Titanium dioxide is a promising photocatalyst for water splitting, but it suffers from low visible light activity due to its wide band gap. Doping can narrow the band gap of titanium dioxide; however, new charge-carrier recombination centres may be introduced. Here we report the design of sub-10 nm rutile titanium dioxide nanoparticles, with an increased amount of surface/sub-surface defects to overcome the negative effects from bulk defects. Abundant defects can not only shift the top of the valence band of rutile titanium dioxide upwards for band-gap narrowing but also promote charge-carrier separation. The role of titanium(III) is to enhance, rather than initiate, the visible-light-driven water splitting.

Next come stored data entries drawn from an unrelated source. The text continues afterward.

Computed values

PET-OMat-S (machine-learned potential) gives Mn6AlSn in P-6m2 (remark: not the ground state) a formation energy from the elements of 0.0 eV per atom.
First-principles data

A (001) film of RuIr3Co (about 10 Å thick (on the ordered crystal's own axes), with Rh for the outermost Ir) was studied in LDA, where its N(E) within ~0.2 eV of EF equals 1.308 states/eV per atom, its spin polarization near the Fermi level equals 0.79 % and its highest spin magnetic moment among all atomic sites equals 1.117 μ_B. Within r2SCAN+rVV10, a neutral Pb-on-Se antisite (Pb(Se)) in rhombohedral Pb₃SnS₃Se [R3m, rhombohedral] (simulation box of 32 atoms) (remark: doubtful: the moment doesn't fit the electron count, so bands are partly filled on this k-mesh) is found to have a total magnetic moment per cell of 1.775 μ_B and a highest spin magnetic moment among all atomic sites of 0.434 μ_B. Within MEAM (force field), tetragonal Co₄Ni [I4/m, tetragonal] (remark: without LO-TO splitting) is found to have a highest phonon wavenumber at q = 0 (without LO–TO splitting) of 295 1/cm. Y incorporated on the Ca sublattice (Y(Ca)) in cubic calcium metasilicate perovskite (Y doping level: 7.14%) was studied in HSE06, where its computed HOMO-LUMO gap equals 0.000 eV.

Computed values

K3Sc3HfSe8 in R-3m by r2SCAN with spin–orbit coupling => valence spin splitting 0.00 meV, valence spin splitting coefficient α 0.00 eV Å, conduction spin splitting 0.00 meV, conduction spin splitting coefficient α 0.00 eV Å
Cd2UWO8 in Cmmm by r2SCAN with spin–orbit coupling => valence spin splitting 0.00 meV, valence spin splitting coefficient α 0.00 eV Å, conduction spin splitting 0.00 meV, conduction spin splitting coefficient α 0.00 eV Å
CsYZn2Cl8 in R-3 by r2SCAN with spin–orbit coupling => valence spin splitting 0.00 meV, valence spin splitting coefficient α 0.00 eV Å, conduction spin splitting 0.00 meV, conduction spin splitting coefficient α 0.00 eV Å
PdSeICl in P-1 by r2SCAN with spin–orbit coupling => valence spin splitting 0.00 meV, valence spin splitting coefficient α 0.00 eV Å, conduction spin splitting 0.00 meV, conduction spin splitting coefficient α 0.00 eV Å
RbTl(SeH)2 in I4/m by r2SCAN with spin–orbit coupling => valence spin splitting 0.00 meV, valence spin splitting coefficient α 0.00 eV Å, conduction spin splitting 0.00 meV, conduction spin splitting coefficient α 0.00 eV Å
RaSrF4 in I41/amd by r2SCAN with spin–orbit coupling => valence spin splitting 0.00 meV, valence spin splitting coefficient α 0.00 eV Å, conduction spin splitting 0.00 meV, conduction spin splitting coefficient α 0.00 eV Å
V2O3(SO4)2 in P2_1/c by r2SCAN with spin–orbit coupling => valence spin splitting 0.00 meV, valence spin splitting coefficient α 0.00 eV Å, conduction spin splitting 0.00 meV, conduction spin splitting coefficient α 0.00 eV Å
Rb3Tl2I5 in C2/m by r2SCAN with spin–orbit coupling => valence spin splitting 0.00 meV, valence spin splitting coefficient α 0.00 eV Å, conduction spin splitting 0.00 meV, conduction spin splitting coefficient α 0.00 eV Å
Computed values

| Crystal | Space group | Case | Method | Remark | Calculated smallest direct gap [eV] | lab value |
|---|---|---|---|---|---|---|
| SnGeO4 | Cmmm | biaxially strained by -2% in the (001) plane | GLLB-SC | - | 3.159 | - |
| KNaNb2O6 | R3m | - | HSE06@PBE | - | 4.230 | - |
| Ge4SSe2Te | Pm | - | DFT (LDA) | - | 0.598 | - |
| ZrTi3O8 | P2 | at a pressure of 15 GPa | DFT-PBE | - | 2.443 | - |
| HfZr3O8 | Amm2 | - | DFT-r2SCAN | - | 4.771 | - |
| Hf3ZrO8 | P-42m | [001] axis strained by -3%, remaining dimensions unchanged | HSE06@PBE | - | 6.241 | - |
| PbHfO3 | I4/m | - | PBEsol+U | - | 2.327 | PbHfO3 (perovskite, Pbam): band gap 3.4 eV (optical measurement) |
| AgLi7O4 | R-3m | - | DFT-r2SCAN | - | 3.034 | - |
| Ba3ZrTi2O9 | Pmm2 | at a pressure of 1.5 GPa | optB88-vdW | - | 2.522 | - |
| PbSi2N4 | Pm | at a pressure of 10 GPa | HSE06@PBE | - | 1.838 | - |
| K2Au4CdS4 | Ibam | - | HSE06@PBE | - | 3.023 | - |
| Ba2HfTiO6 | P4/mmm | at a pressure of 8 GPa | PW91 | - | 2.467 | - |
| Mg3Cd4HgSe8 | Pm | biaxially strained by +2% in the (010) plane | B3LYP | - | 2.064 | - |
| BiSb2Te3 | P3m1 | - | DFT (LDA) | doubtful: the gap is so narrow that the bands may be crossed or inverted | 0.097 | - |
| SiGeO4 | P21/c | +2.25% biaxial strain in the (001) plane, other dimensions held | HSE06@PBE | - | 4.522 | - |
| K3NaCr2O8 | P-3m1 | - | DFT-PBE | - | 2.908 | - |
| cotunnite-type SnCl2 | Pnma | biaxially strained by +4.5% in the (100) plane | HSE06@PBE | - | 4.232 | unstrained SnCl2 (Pnma): band gap 3.9 eV |
| Ga2AlBN4 | Pm | at the lattice parameters of In2AlBN4 | DFT (LDA) | - | 1.530 | - |
| SrAl2ZrO6 | I-42m | - | DFT-HSE06 | - | 4.342 | - |
| sinoite (Si2N2O) | - | +1% [100] uniaxial strain | GW (G₀W₀@PBE) | - | 6.895 | - |
| cubic perovskite CsPbBr3 | - | - | HSE06@PBE | - | 2.112 | - |
| Ca6As2Cl3Br3 | P-4m2 | - | DFT-PBEsol | - | 1.562 | - |
| Mg3ZnO4 | Cmmm | -2.4% uniaxial strain along [010], other dimensions held | WC | - | 3.273 | - |
| periclase (MgO) | - | +2% [111] uniaxial strain | HSE06@PBE | - | 6.302 | unstrained MgO (Fm-3m): band gap 7.8 eV |
| Mg3Zn5O8 | Cm | biaxially strained by -1.5% in the (100) plane | DFT-PBEsol | - | 1.444 | - |
| CsCl | Pm-3m | biaxially strained by -3% in the (110) plane | HSE06@PBE | - | 6.367 | unstrained CsCl (Pm-3m): band gap 8.2 eV |
| Hf3ZrSe8 | C2/m | - | PBE+D3(BJ) | - | 0.296 | - |
| NaNbN2 | R-3m | +2% uniaxial strain along [1-100] | DFT-r2SCAN | - | 1.411 | - |
| SnSi5Ge6 | P-4m2 | - | GW (G₀W₀@PBE) | - | 0.741 | - |
| anti-Ruddlesden-Popper Sr4Sb2O | - | - | HSE06@PBE | - | 1.746 | - |
| SnGeS2Se2 | - | isolated sheet, uniaxial strain of +2% parallel to the shortest primitive vector, no Poisson relaxation | HSE06@PBE | - | 1.149 | - |
| KLaZr2O6 | Pmm2 | on the lattice of KLaTi2O6 | DFT-HSE06 | - | 5.221 | - |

Calculated properties

| crystal | space group | system | functional | emission width at 300 K (electron capture at charge 0) [eV] |
|---|---|---|---|---|
| Ba3O12SrW2Zn2 | R3m, no. 160 | K_Ba defect, site 3a at 0 0 0.25 | r2SCAN with HSE06 band edges | 0.69 |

The sub-10 nm rutile nanoparticles exhibit the state-of-the-art activity among titanium dioxide-based semiconductors for visible-light-driven water splitting and the concept of ultra-small nanoparticles with abundant defects may be extended to the design of other robust semiconductor photocatalysts.

Suggested Citation

  • Landong Li & Junqing Yan & Tuo Wang & Zhi-Jian Zhao & Jian Zhang & Jinlong Gong & Naijia Guan, 2015. "Sub-10 nm rutile titanium dioxide nanoparticles for efficient visible-light-driven photocatalytic hydrogen production," Nature Communications, Nature, vol. 6(1), pages 1-10, May.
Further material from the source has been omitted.